Elementary and middle schoolchildren will learn a lesson about exothermic reactions while participating in the exploding jack-o'-lantern experiment. Before conducting the experiment, have students define an exothermic reaction. Carve a pumpkin. Pour half a cup of six per cent hydrogen peroxide, a tablespoon of liquid dish soap and eight drops of food colouring into a soda bottle. Place the bottle inside the pumpkin. In a separate bowl, mix together a small packet of dry yeast and three tablespoons of warm water. Pour the mixture into the bottle. Place the top back on the jack-o'-lantern and stand back. Foam will explode out of the jack-o'-lantern. The yeast will quickly remove the oxygen from the peroxide, creating lots of bubbles filled with oxygen.

Crisp Rocket Can

Middle school through high schoolchildren will learn how rockets launch into space while conducting the exploding rocket can experiment. Empty and cut a small hole into both ends of a tall crisp can. Connect a methane gas tap to a piece of rubber tubing and fill the can full of gas while covering the second hole. Place the can face down on a stand and ensure that students watch from a safe distance. Light the metal end and back away. In approximately one minute the gas and air will cause the crisp can to launch.

Exploding Egg

Children will learn a lesson on pressure with this experiment. Middle school students can participate by poking a pin hole in both ends of an egg and blowing the insides out. Place the empty egg shell on a stand and fill with hydrogen.

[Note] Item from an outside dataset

Computed values

At the r²SCAN level, a Ti vacancy defect in TiAl2 (Cmmm) (with b the longer of the a and b axes) shows a relaxation volume (96-site supercell) of -3.2 Å³.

At the r2SCAN meta-GGA level, AgSbSSe in R3m, no. 160 shows a directional harmonic mean hole mass ⟨1/mh*⟩⁻¹ of 0.188 m_e.
At the DFT (PBEsol) level, As2O5 in Fdd2 (+2.4% biaxial strain in the (100) plane) shows a unit cell dimension a of 8.462 Å, a b of 18.17 Å, a c-axis length of 5.802 Å, a mass density of 3.422 g/cm3, a nearest-neighbor distance averaged over all atoms of 1.685 Å and a minimum first-shell distance around As of 1.624 Å. When unstrained As2O5 (phase not stated) is measured, the density is 4.32 g/cm³ (described as amorphous powder).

Make sure students watch from a safe distance, light the top of the egg and move away. Hydrogen will rise to the top of the egg and air will fill the bottom. The hydrogen ignites, which cause the gasses in the egg to get very hot and expand. The pressure is too high, so the egg explodes.

Marshmallow Bomb

Give elementary students a lesson in physical science with the marshmallow bomb. A microwave excites water molecules in food. The faster the molecules spin the hotter they become. The heat causes the air bubbles in the marshmallow to expand until it blows up. Place a marshmallow on a plate in a microwave oven for one minute. Experiment with several different time settings to see how long it takes for the marshmallow to explode.